Understanding Oversmoothing in Diffusion-Based GNNs From the Perspective of Operator Semigroup Theory
Weichen Zhao, Chenguang Wang, Xinyan Wang, Congying Han, Tiande Guo, Tianshu Yu
TL;DR
This work provides a unified, mathematically grounded framework to analyze oversmoothing in diffusion-based GNNs using operator semigroup theory. It shows that oversmoothing arises from the ergodicity of the diffusion generator and that the fixed-point behavior is determined by an invariant measure, with the convergence rate tied to the spectral gap. By introducing an ergodicity-breaking term, the approach generalizes existing diffusion remedies and offers a principled design principle to mitigate oversmoothing, complemented by a probabilistic interpretation via Markov processes and a killing process. Empirical results on node classification across diverse datasets demonstrate reduced oversmoothing (higher Dirichlet energy) and improved performance, validating the theoretical claims and highlighting the method's practical impact.
Abstract
This paper presents an analytical study of the oversmoothing issue in diffusion-based Graph Neural Networks (GNNs). Generalizing beyond extant approaches grounded in random walk analysis or particle systems, we approach this problem through operator semigroup theory. This theoretical framework allows us to rigorously prove that oversmoothing is intrinsically linked to the ergodicity of the diffusion operator.
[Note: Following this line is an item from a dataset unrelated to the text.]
A fitted model's guesses for materials that may not exist (not calculations)

PdRhIr2 in C2/m by ML-r²SCAN → unscreened plasma energy of the conduction electrons 7.22 eV
MgNiPd4In2 in P4/mmm by ML-r²SCAN → unscreened plasma energy of the conduction electrons 4.43 eV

Relying on semigroup method, we can quantitatively analyze the dynamic of graph diffusion and give a specific mathematical form of the smoothing feature by ergodicity and invariant measure of operator, which improves previous works only show existence of oversmoothing. This finding further poses a general and mild ergodicity-breaking condition, encompassing the various specific solutions previously offered, thereby presenting a more universal and theoretically grounded approach to relieve oversmoothing in diffusion-based GNNs. Additionally, we offer a probabilistic interpretation of our theory, forging a link with prior works and broadening the theoretical horizon. Our experimental results reveal that this ergodicity-breaking term effectively mitigates oversmoothing measured by Dirichlet energy, and simultaneously enhances performance in node classification tasks.